Dock rift moors in Tierra Verde
An eight-slip dock for the Estancia townhomes has won over the county, but not some neighbors.
By PAUL SWIDER
Published January 4, 2006
TIERRA VERDE - About to break ground on upscale townhomes in this already upscale enclave, a Tampa developer is meeting resistance to an accompanying dock because neighbors fear harm to manatees and property values.
"It seems like developers always get things passed in their favor," said Cheryl Shay, the immediate neighbor to a 141-foot, eight-slip dock Pinellas County approved in December to accompany the eight townhomes of Estancia on the northwestern edge of Tierra Verde. "I can see why people hesitate to get involved in political things with the county."
Shay said she fears that the dock will block her views and reduce her property value. She said she already hired an attorney to fight the developer to keep the building away from her home, but having won that battle, she thought the county would protect the waterway for her. Because Shay and others protested the dock, the county is reviewing its approval.
The developer, Ativas Development Group, says the new complex, with units starting at $1.4-million, will greatly improve property values in the area because it is replacing an old motel that had been renting $500-a-month apartments. The dock is being built the way it is not in defiance of regulation but to meet it.
"We do not do this by choice," said Lokesh Khusial, in charge of the project for waterfront specialist Ativas. "We'd much rather put this in closer, but we're doing this because of the sea grass."
Khusial said the county asked him to not build over a large bed of sea grass near the seawall of the Estancia property. That pushed the project farther into the busy Pass-a-Grille Channel, even though it would cost Ativas more money.
Shay said the Estancia dock would be almost 100 feet longer than her own, at which she no longer keeps a boat because of what she considers dangerous traffic in the channel. Another objector, John Adams, said the wide slips at the proposed dock will attract huge boats that will surely harm the manatees he watches swim in the area.
"You can't have big boats that close," he said.
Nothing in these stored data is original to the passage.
Computed values

Formula, Symmetry, System, Functional, Result
K3BiO, "P21/m, No. 11", (001) facet, r2SCAN+rVV10, ionization potential 2.1 eV
Ge2TeS, "P63mc, No. 186", -, r²SCAN, magnetic moment per atom 0.0 μB/atom
ScVSi, P4/nmm, -, r²SCAN, ΔEf -0.7 eV per atom
Be3Ga2Hf3O12, "Ia-3d, No. 230", "neutral V_{O}, O-rich", r²SCAN, defect formation enthalpy ΔHf 6.1 eV
Cu15TaNb4S20, "P-4, No. 81", -, r²SCAN, magnetic moment per atom 0.0 μB/atom
AgPdTe4, "P-3m1, No. 164", -, rev-vdW-DF2, density ρ 7.88 g cm⁻³; density of states at the Fermi energy 0.687 per eV per atom
MgHg2CdSe4, "I-42m, No. 121", "neutral V_{Se}, Se-rich", r2SCAN+rVV10, defect formation enthalpy ΔHf 2.1 eV
RbKLiAlAs2, Cmce, -, HSE06+D3, calculated energy band gap 2.3 eV
LaRuInH2, "P63/mmc, No. 194", (11-24) facet, r²SCAN, E_vac − EF 3.6 eV
LiZn2InTe4, "P2221, No. 17", Sb_{Te}, "the study of a defect (r2SCAN+rVV10, against HSE06's band edges, with one trapped carrier's self-interaction removed)", "defect formation energy E_f (EF at midgap, most favorable chemical potentials) 0.97 eV"
MgHgSn2As4, I-4, -, HSE, calculated direct band gap 0.46 eV; bandgap calculated with spin–orbit coupling (SOC) 0.34 eV
In3GaO6, "R-3, No. 148", -, r²SCAN, K0 177 GPa
Gd4PdGa12, "Im-3m, No. 229", -, r²SCAN, volume per atom 19 A^3/atom
Ca7Zn16GeSb16, C2/m, (100) surface, r²SCAN, surface formation energy 0.3 J m⁻²
CaSnTe2, "P4/mmm, No. 123", -, r2SCAN+rVV10, magnetic moment per atom 0.0 μB/atom
Mn8CoNiPt6, "Cmcm, No. 63", (021) facet, r²SCAN, surface formation energy 1.8 J m⁻²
DFT results

Formula	Symmetry	System	Functional	Remark	Cell volume per atom [Å³ per atom]	measured
monoclinic HfZrTa4Mo2C6	Pm	+0.75% equibiaxial strain in (010)	PBEsol	-	12.3	-
monoclinic VCd	P21/m	-	PBEsol	-	16.7	-
monoclinic Sr2Mo3O8	C2/m	-	r2SCAN	-	13.3	-
Ti	Cccm	-	r2SCAN+SOC	-	17.2	Ti (P63/mmc): volume = 17.64 Å³/atom (diffraction)
Ni4InSn2Sb	I4/mmm	-	HSE06	-	17.6	-
monoclinic Rh7Sn3	C2/m	external pressure of 9 GPa	PET-MAD-S 1.6 (machine-learned potential)	-	14.8	-
hexagonal Zr6NiIn2	P-62m	-	GAM	-	22.0	-
KBi2NbSe6	C2/m	-	PBEsol	-	29.0	-
arsenopyrite-type rhodium diantimonide	-	-	N12	-	21.2	volume = 21.58 Å³/atom (diffraction)
rhombohedral CdZn5S6	R3	uniaxially strained by +3% along [11-20]	Stillinger-Weber (force field)	-	20.8	-
FeCo4Pd	P3m1	-	PBEsol	-	11.4	-
monoclinic FeAuAs4	P2/m	-	SevenNet-l3i5 (machine-learned potential)	doubtful: it relaxed to a cell whose proportions differ from the given one's by over 8%	18.5	-
C3Si	Pmma	+4.5% biaxial strain in the (001) plane	HSE06	-	8.5	-
tetragonal Ti2Ag3	I4/mmm	external pressure of 5 GPa	HSE06	-	16.7	-
3R-molybdenum diselenide	R3m	uniaxially strained by -1% along [0001]	PET-OMat-S+D3(BJ) (machine-learned potential)	-	19.5	-
rhombohedral cadmium sulphide	R3m	external pressure of 3 GPa	PET-MAD-S 1.6 (machine-learned potential)	-	24.2	CdS (F-43m) at ambient pressure: volume = 24.81 Å³/atom (diffraction)
NaPbRhH6	F-43m	-	AM05	-	11.1	-
cubic lithium orthotantalate	I-43m	-	HSE06	-	9.3	Li3TaO4 (C2/c): volume = 9.39 Å³/atom (diffraction)
orthorhombic aluminum antimonate	Cmcm	-	PBEsol	-	11.6	-
tetragonal Fe4Pt4Ni	I4/mmm	-	SevenNet-0 (machine-learned potential)	-	13.0	-
cubic RuRhPtAl	F-43m	-	PBEsol	-	14.1	-
Nb3W4Mo	P4/mmm	-1% uniaxial strain along [110]	PBEsol	-	16.2	-
cubic CrGa	Pm-3m	uniaxially strained by -1.6% along [111]	r2SCAN	-	14.6	unstrained CrGa (R-3m): volume = 13.78 Å³/atom (diffraction)
tetragonal SrCrFeP2	I-4m2	-	LDA	doubtful: it relaxed to a cell whose proportions differ from the given one's by over 8%	16.0	-
Hg2Cd4S3Se3	P3m1	+0.8% biaxial strain in the (0001) plane	Stillinger-Weber (force field)	-	26.6	-
orthorhombic Ti3MoAl2	Cmmm	+3% equibiaxial strain in (100)	EAM (force field)	-	18.1	-
orthorhombic ordered Mg0.4Zn0.6S	Imm2	uniaxially strained by +1% along [010]	PBEsol	-	20.6	-
stannite Cu2CdSnSe4	I-42m	-3% uniaxial strain along [100]	PBEsol	-	23.9	unstrained Cu2CdSnSe4 (I-42m): volume = 24.26 Å³/atom (diffraction)
trigonal HfSnSe4	P-3m1	+1% equibiaxial strain in (0001)	optB88-vdW	-	27.1	-
tetragonal Ni5PtAl2	I4/mmm	-	HSE06	-	11.9	-
cubic Sr2HfPtO6	Fm-3m	external pressure of 5 GPa	MACE-MPA-0 (machine-learned potential)	-	13.0	-
monoclinic MnCo4Pt	P2/m	-	MACE-MPA-0 (machine-learned potential)	-	12.4	-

First-principles data

At the r²SCAN level, Ag₂HfSO₆ [Fm-3m, cubic] (at 5 GPa) (remark: doubtful) shows a harmonic average of the effective mass of holes over crystal directions of 3.656 m₀.
According to r²SCAN, SrRh2SiGe [P4/nmm] has a calculated band-gap energy of 0.00 eV.
According to mBEEF, TaNi7 [I4/mmm] (on the lattice of TaPd7) has an electronic density of states near the Fermi level (within about 0.2 eV) of 0.852 states/eV per atom, a spin polarization ratio near the Fermi energy of -53.59 % and a maximum site-projected spin moment of 1.003 μ_B.
According to LDA, Mo2CrPdN [P4/mmm] has an E_f of -0.34 eV/atom.
At the r²SCAN level, BaLa₂PdO₅ [P4/mbm, tetragonal] shows a calculated band-gap energy of 2.77 eV.
According to PBEsol, Ba₅Bi₂OTe [P4/mmm, tetragonal] has a harmonic average of the effective mass of holes over crystal directions of 0.155 m₀, a Hill shear modulus of 19.11 GPa, a Young's modulus E in the Hill approximation of 48.30 GPa, a C11 of 66.71 GPa and a C12 of 20.96 GPa.
At the LDA level, K2NiF4-type Ca₂GeO₄ (-0.75% biaxial strain parallel to (001)) shows a calculated lowest direct bandgap of 4.000 eV.
At the HSE06 level, Rh4PtSi2 [R-3m] shows a K0 of 225 GPa.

Calculated properties

## Li$_{6}$V$_{2}$O$_{7}$ (P-1)
r2SCAN+U results
enthalpy of formation: -2.38 eV atom⁻¹

## Ta$_{2}$VB$_{2}$ (P4/mbm)
r2SCAN meta-GGA results
ε′(633 nm): 3.7
imaginary part of the dielectric constant at a wavelength of 633 nm: 22

## Sr3La2N4 (C2/m)
HSE06 hybrid DFT results
calculated minimum direct energy gap: 0.45 eV
calculated E$_{g}$ (with SOC): 0.21 eV
calculated lowest direct bandgap including spin-orbit interaction: 0.47 eV

## Nb$_{2}$WMo$_{6}$ (C2/m)
r2SCAN meta-GGA results
enthalpy of formation: -0.07 eV atom⁻¹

BEEF-vdW run on (100)-oriented Cu1 Eu1 O1 Se1 surface [No. 129], 3.9-Å-thick slab finished: work function = 5.39 eV
DFT (r2SCAN) run on Bi3 S2 Sb3 Se4 Te3 [No. 1] finished: computed band gap = 0.91 eV
DFT-PBEsol run on karrooite (magnesium dititanate) [No. 63], copper substitutional on titanium (CuTi), 8.33% Cu doping finished: net spin moment of the cell = 1 μB, largest spin moment on one atom = 0.404 μB
hybrid DFT (HSE06) run on Mg2La3Ga9 [C2/m], neutral Ga vacancy (12-fold site), 28-atom cell, from the pure elements (remark: doubtful: it includes the strain energy of another functional's geometry) finished: formation energy = 1.41 eV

First-principles data

* triclinic C1 K5 O3 Se3 Tl1 (space group #2): r2SCAN shifted to the HSE06 gap calculated absorption onset energy minus bandgap 0.04 eV, direct optical absorption onset E<sub>onset</sub> at 10 μm⁻¹ 2.79 eV, optical absorption coefficient for vertical transitions at a wavelength of 589 nm 0.00 per μm, limiting efficiency of a 0.5-micrometre-thick solar cell based on the direct absorption spectrum 11.2 %
* tetragonal H4 Ti1 V1 (space group #123): r2SCAN meta-GGA width of the energy range where the principal components of Re ε differ in sign 0.00 eV, mean imaginary part of the interband dielectric function from 800 to 2500 nm 25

Computed values

Crystal & Symmetry & Case & Theory & Remark & Result & experiment \\
\hline
Li2AuAlSb2 & Pna21 & - & hybrid DFT (HSE06) & - & formation energy -0.46 eV/atom & - \\
LiRhTiO$_{4}$ & Imma & - & DFT (r2SCAN) & - & magnetic moment 0.00 Bohr magnetons per atom & - \\
Co$_{3}$BeSi$_{4}$ & C2/m & - & linear response in r²SCAN & - & electron-phonon mass enhancement parameter λ 0.51 & - \\
TiW3 & R-3m & (10-17) surface & DFT (r2SCAN) & - & work function Φ 3.96 eV & - \\
GeSi$_{8}$ & P2$_{1}$/m & - & hybrid DFT (HSE06) & - & theoretical smallest valence-to-conduction band separation at the same k-point 1.29 eV; theoretical band gap with SOC 1.21 eV; ρ$_{calc}$ 2.63 g/cm³; energy relative to competing phases 36 meV/atom & - \\
Be$_{2}$PtS$_{3}$ & P$\bar{4}$m2 & - & hybrid DFT (HSE06) & - & theoretical smallest valence-to-conduction band separation at the same k-point 2.45 eV; theoretical band gap with SOC 2.27 eV; energy relative to competing phases 12 meV/atom & - \\
TaNbSiTe$_{4}$ & P2$_{1}$ & - & hybrid DFT (HSE06) & - & theoretical smallest valence-to-conduction band separation at the same k-point 0.53 eV & - \\
Nb7O12F9 & R3 & - & r²SCAN+rVV10 & - & plasma frequency maximized over polarization directions 1.29 eV & - \\
Ag$_{3}$CdGa$_{2}$ & P$\bar{6}$2m & - & DFT (r2SCAN) & - & shear modulus μ 26 GPa; Young's modulus E 71 GPa & - \\
Sr$_{3}$PbSeS$_{3}$ & Pm$\bar{3}$m & - & G₀W₀@r²SCAN, with spin-orbit coupling where it matters, averaged at 300 K, over all directions & - & ⟨m$_{h}$*⟩ (G₀W₀) 0.20 m_e & - \\
WO$_{3}$ & I$\bar{4}$3m & - & hybrid DFT (HSE06) & - & theoretical electronic band gap 2.69 eV & WO3 (phase not stated): band gap = 2.8 eV (orthorhombic) \\
CuZn$_{2}$AlTe$_{4}$ & I$\bar{4}$2m & - & r²SCAN+rVV10 & - & formation energy -0.47 eV/atom & - \\
SnAs$_{2}$ & C2/m & - & hybrid DFT (HSE06) & without spin-orbit coupling & theoretical electronic band gap 0.08 eV & - \\
ZnS & Pnma & - & r²SCAN+D4 & - & cell volume per atom 20.5 A^3/atom & ZnS (4-layer polytype, P63mc): volume = 19.81 Å³/atom (diffraction) \\
Sc2C3 & I-43d & - & DFT (r2SCAN) & - & ρ$_{calc}$ 3.69 g/cm³; energy relative to competing phases 129 meV/atom; crystal binding energy relative to isolated atoms 6.57 eV/atom; density of states at the Fermi level 0.20 per eV per atom & - \\
CuAlSi2As4 & I-4 & - & DFT (r2SCAN) & - & shear modulus μ 50 GPa; Young's modulus E 125 GPa & - \\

Computed values

HSE06 run on rhodochrosite (MnCO3) (space group R-3c) finished: calculated widest band gap in the vicinity of the Fermi level = 5.440 eV, calculated occupied-unoccupied gap = 5.440 eV, highest spin magnetic moment among all atomic sites = 4.609 μB; vs experimental value: ordered moment = 5 μB (calcite, for Mn)
HSEsol run on WMo₃S₈ (space group Pmm2), substitutional Cr on the Mo site (CrMo) (site 3 of 3), 8.33% Cr (remark: doubtful) finished: calculated widest band gap in the vicinity of the Fermi level = 1.153 eV, calculated occupied-unoccupied gap = 1.153 eV
HSEsol run on rutile TiO₂ (space group P4₂/mnm), neutral Ti-site vacancy (VTi), 24-atom cell finished: calculated widest band gap in the vicinity of the Fermi level = 1.580 eV, calculated occupied-unoccupied gap = 1.436 eV, total spin magnetic moment of the cell = 4 μB, highest spin magnetic moment among all atomic sites = 0.939 μB; vs experimental value: undoped TiO2 (rutile, P42/mnm): band gap = 3.05 eV (298 K)
optB88-vdW run on Rb₂MoO₄ (space group P1̄) finished: calculated widest band gap in the vicinity of the Fermi level = 4.327 eV, calculated occupied-unoccupied gap = 4.327 eV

Simulation summary

- Al<sub>2</sub>CuTi<sub>3</sub> [P3m1, #156]: DFT (r2SCAN) lowest Γ-point phonon frequency excluding acoustic modes (imaginary reported as negative) 72.49 1/cm
- AlAsIn<sub>3</sub>N<sub>2</sub>P [P1, #1], ε = -3% along [001], all other strain components zero: DFT-PBEsol lowest Γ-point phonon frequency excluding acoustic modes (imaginary reported as negative) 72.93 1/cm
- Cd<sub>4</sub>Co [I4/m, #87], biaxial ε<sub>∥</sub> = +2.25%, (001) plane: PET-OMat-S (machine-learned potential) lowest Γ-point phonon frequency excluding acoustic modes (imaginary reported as negative) 22.61 1/cm
- LaLuNb<sub>2</sub>O<sub>8</sub> [Cm, #8], biaxial ε<sub>∥</sub> = +1%, (001) plane: DFT-PBEsol lowest Γ-point phonon frequency excluding acoustic modes (imaginary reported as negative) -36.80 1/cm, mean electronic dielectric constant ε<sub>∞</sub> 5.345, mean long-wavelength refractive index 2.312
- CaLaRhCo [Amm2]: DFT (r2SCAN) (remark: doubtful: it relaxed to a cell whose proportions differ from the given one's by over 8%) lowest Γ-point phonon frequency excluding acoustic modes (imaginary reported as negative) 73.47 1/cm
- As<sub>4</sub>GeHg<sub>2</sub>Si [I-4, #82], ε = +2% along [001], all other strain components zero: SOGGA lowest Γ-point phonon frequency excluding acoustic modes (imaginary reported as negative) 25.53 1/cm
- H<sub>2</sub>I<sub>5</sub>In [P1, #1]: MACE-MPA-0+D3(BJ) (machine-learned potential) lowest Γ-point phonon frequency excluding acoustic modes (imaginary reported as negative) 26.23 1/cm
- Br<sub>6</sub>Rb<sub>2</sub>Zr [I4/m, #87]: DFT-PBEsol lowest Γ-point phonon frequency excluding acoustic modes (imaginary reported as negative) 16.66 1/cm, mean electronic dielectric constant ε<sub>∞</sub> 3.626, mean long-wavelength refractive index 1.904, optical birefringence (extraordinary minus ordinary) -0.005
- InLuSe<sub>2</sub> [R3m, #160], +1% biaxial (0001) strain at constant perpendicular cell length: DFT (r2SCAN) lowest Γ-point phonon frequency excluding acoustic modes (imaginary reported as negative) 35.90 1/cm
- SrZn2F6 [C2/m], -2.4% biaxial strain in the (001) plane: DFT (r2SCAN) lowest Γ-point phonon frequency excluding acoustic modes (imaginary reported as negative) 77.44 1/cm, mean electronic dielectric constant ε<sub>∞</sub> 2.167, mean long-wavelength refractive index 1.472
- Al<sub>3</sub>GaN<sub>4</sub> [R3m, #160]: DFT (r2SCAN) lowest Γ-point phonon frequency excluding acoustic modes (imaginary reported as negative) 130.8 1/cm, directionally averaged lattice thermal conductivity κ<sub>L</sub> at 300 K 133.2 W/m·K, lattice thermal conductivity perpendicular to the c axis at 300 K 169.3 W/m·K, Tr(κ<sub>L</sub>)/3 at 300 K with zero isotopic mass variance 139.4 W/m·K
- Ni2Cu3 [C2/m]: EAM (force field) lowest Γ-point phonon frequency excluding acoustic modes (imaginary reported as negative) 169.9 1/cm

He particularly fears that the new owners will house powerful cigarette boats that already ply the waters and make it harder for him to moor his own small boat in the chop they stir. "I don't think they should have a dock there at all."
At a public hearing concerning the dock, county staffers told county commissioners that the dock proposal includes a 21-foot-length variance because of the grass beds but that there are other docks in the 100-foot range in the vicinity. The grass limitation curtailed a more creative inshore design for the already allowable eight slips. Furthermore, though the dock would be 35 feet longer than any other in the channel, it would not likely cause the navigation hazards that critics fear because the channel is some 2,000 feet wide at that point, staffers said. "We didn't feel this was unusual, compared to what's already permitted in the area," said Environmental Management Director Will Davis.
Shay told commissioners she'd rather the developer build within existing guidelines, which would still have allowed up to a 120-foot dock. At that dimension, Ativas might have only fit six slips.
"Eight boat slips for eight units seems like an excessive amount," Shay said, noting that the developer plans to sell the slips for $75,000 each. She said there are already vacant slips in the area, so she fears that these will not sell and will then be rented, creating a traffic and parking problem near her home.
Khusial said townhome buyers are demanding slips and will likely back out of the four sales he has made so far if slips are not available. He said he wouldn't spend money to build the slips if he didn't think he could sell them. He also said he doesn't think there are grounds for the county to overturn its decision on the dock when the staff recommends in February whether commissioners should reconsider. "We're going by county guidelines," he said. "We're not out there to break the rules."